Performance Assessment Framework for Robotics Systems

Objective:  Enable manufacturers to assess and assure robot system assembly task performance by delivering a methodology and tools for characterizing and composing performance of perception, mobility, dexterity, and safety components.

Technical Idea:  The new technical idea is to compose assembly task-driven measures of component performance (perception, mobility, dexterity, and safety) into robot system autonomous assembly performance models. Performance measures will provide manufacturers and systems integrators with data for selecting the appropriate system components. The plan is to create:

  • Framework: A decomposition of typical assembly operations into the constituent robotic subsystem capabilities that will drive the research plans for the perception, mobility, dexterity, and safety thrusts.
  • Capability Models: A representational framework for modeling performance within each component area that will enable analyses and studies to increase understanding of performance of the overall system within industrial settings.
  • Test Methods: A suite of test methods for perception, mobility, dexterity, and safety components of robots derived from an assembly operation taxonomy and requirements, along with a methodology and tools for composing the resulting measurements into robot system performance models.

Research Plan:  

  • Framework: The research plan entails development of a performance modeling and analysis framework that utilizes the results from parallel efforts to define key component metrics and test methods for robotic assembly operations.
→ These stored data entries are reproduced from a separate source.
Relaxed structures: Na2ZnSnS4

In Na2ZnSnS4, a fraction x of the Na atoms was replaced by Cu. Every composition used one cell of 8 atoms with 2 of these sites, and the atoms and the lattice relaxed.

Na2ZnSnS4 (I-42m), relaxed in HSEsol (VASP):
{"group": "I-42m", "cell": {"a": 5.429, "c": 13.199}, "sites": [["Na", "4d", 0, 0.5, 0.25], ["S", "8i", 0.2467, 0.2467, 0.1053], ["Sn", "2b", 0, 0, 0.5], ["Zn", "2a", 0, 0, 0]]}

NaCuZnSnS4 (I-4), relaxed in PBEsol (VASP):
{"group": "I-4", "cell": {"a": 5.49, "c": 11.54}, "sites": [["Cu", "2d", 0, 0.5, 0.75], ["Na", "2c", 0, 0.5, 0.25], ["S", "8g", 0.2163, 0.7299, 0.8798], ["Sn", "2b", 0, 0, 0.5], ["Zn", "2a", 0, 0, 0]]}

NaCuZnSnS4 (I-4), relaxed in LDA (GPAW):
{"group": "I-4", "cell": {"a": 5.425, "c": 11.392}, "sites": [["Cu", "2d", 0, 0.5, 0.75], ["Na", "2c", 0, 0.5, 0.25], ["S", "8g", 0.2157, 0.732, 0.8793], ["Sn", "2b", 0, 0, 0.5], ["Zn", "2a", 0, 0, 0]]}

NaCuZnSnS4 (I-4), relaxed in r2SCAN (GPAW):
{"group": "I-4", "cell": {"a": 5.503, "c": 11.673}, "sites": [["Cu", "2d", 0, 0.5, 0.75], ["Na", "2c", 0, 0.5, 0.25], ["S", "8g", 0.2199, 0.731, 0.8813], ["Sn", "2b", 0, 0, 0.5], ["Zn", "2a", 0, 0, 0]]}

NaCuZnSnS4 (I-4), relaxed in HSEsol (VASP):
{"group": "I-4", "cell": {"a": 5.456, "c": 11.652}, "sites": [["Cu", "2d", 0, 0.5, 0.75], ["Na", "2c", 0, 0.5, 0.25], ["S", "8g", 0.2216, 0.7297, 0.8819], ["Sn", "2b", 0, 0, 0.5], ["Zn", "2a", 0, 0, 0]]}

NaCuZnSnS4 (I-4), relaxed in HSE06 (VASP):
{"group": "I-4", "cell": {"a": 5.512, "c": 11.802}, "sites": [["Cu", "2d", 0, 0.5, 0.75], ["Na", "2c", 0, 0.5, 0.25], ["S", "8g", 0.224, 0.7296, 0.8825], ["Sn", "2b", 0, 0, 0.5], ["Zn", "2a", 0, 0, 0]]}

Cu2ZnSnS4 (I-42m), relaxed in PBEsol (VASP):
{"group": "I-42m", "cell": {"a": 5.374, "c": 10.767}, "sites": [["Cu", "4d", 0, 0.5, 0.25], ["S", "8i", 0.241, 0.241, 0.1345], ["Sn", "2b", 0, 0, 0.5], ["Zn", "2a", 0, 0, 0]]}

Cu2ZnSnS4 (I-42m), relaxed in LDA (GPAW):
{"group": "I-42m", "cell": {"a": 5.316, "c": 10.651}, "sites": [["Cu", "4d", 0, 0.5, 0.25], ["S", "8i", 0.2399, 0.2399, 0.1345], ["Sn", "2b", 0, 0, 0.5], ["Zn", "2a", 0, 0, 0]]}

Cu2ZnSnS4 (I-42m), relaxed in HSEsol (VASP):
{"group": "I-42m", "cell": {"a": 5.367, "c": 10.792}, "sites": [["Cu", "4d", 0, 0.5, 0.25], ["S", "8i", 0.2442, 0.2442, 0.1314], ["Sn", "2b", 0, 0, 0.5], ["Zn", "2a", 0, 0, 0]]}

Central to the research plan is a testbed integrating robot arms, mobile robot bases, hands and grippers, and a range of sensor systems. The reconfigurable testbed will support experiments in advanced perception, mobility, dexterity, and safety for robotic assembly. The testbed will be designed to support increasing levels of experimentation complexity in the assembly domain, starting with picking and placing parts for kit-building in static environments and ending, after 5 years, with fastening and joining operations in dynamic unstructured environments.
  • Capability Models: The project will produce a robot systems capability model detailing a taxonomy of assembly tasks, decomposed into sub-tasks to define performance metrics and measurement methods for the perception, mobility, dexterity, and safety components of the robot system. This capability model will guide and focus the development of robot systems for use in assembly-centric manufacturing. Test method suites of increasing complexity will be developed:
    • measuring robot performance in identifying, localizing, and tracking parts and other entities in its surroundings and purposefully grasping parts. This test method suite will provide manufacturers and robot developers with the means of assessing and assuring robot performance in assembly tasks using general-purpose grippers and hands.
    • measuring robot performance in joining and fastening operations, including use of assembly tools. This test method suite will provide manufacturers and robot developers the ability to assess and assure a robot systems’ performance in assembly operations using tools.
    • measuring the performance of mobile robots and mobile manipulators in safely navigating unstructured and dynamic environments. Through this test suite, NIST will provide industry with the means of assessing and assuring the performance and safety of mobile robots and manipulators in support of assembly-centric operations.
  • Test Methods: At the end of the project lifetime, the results will be consolidated into a general methodology and tool set for composing perception, mobility, dexterity, and safety performance into robot system autonomous assembly performance models. This will enable manufacturers to assess and assure robot system task performance in smart manufacturing assembly-centric applications.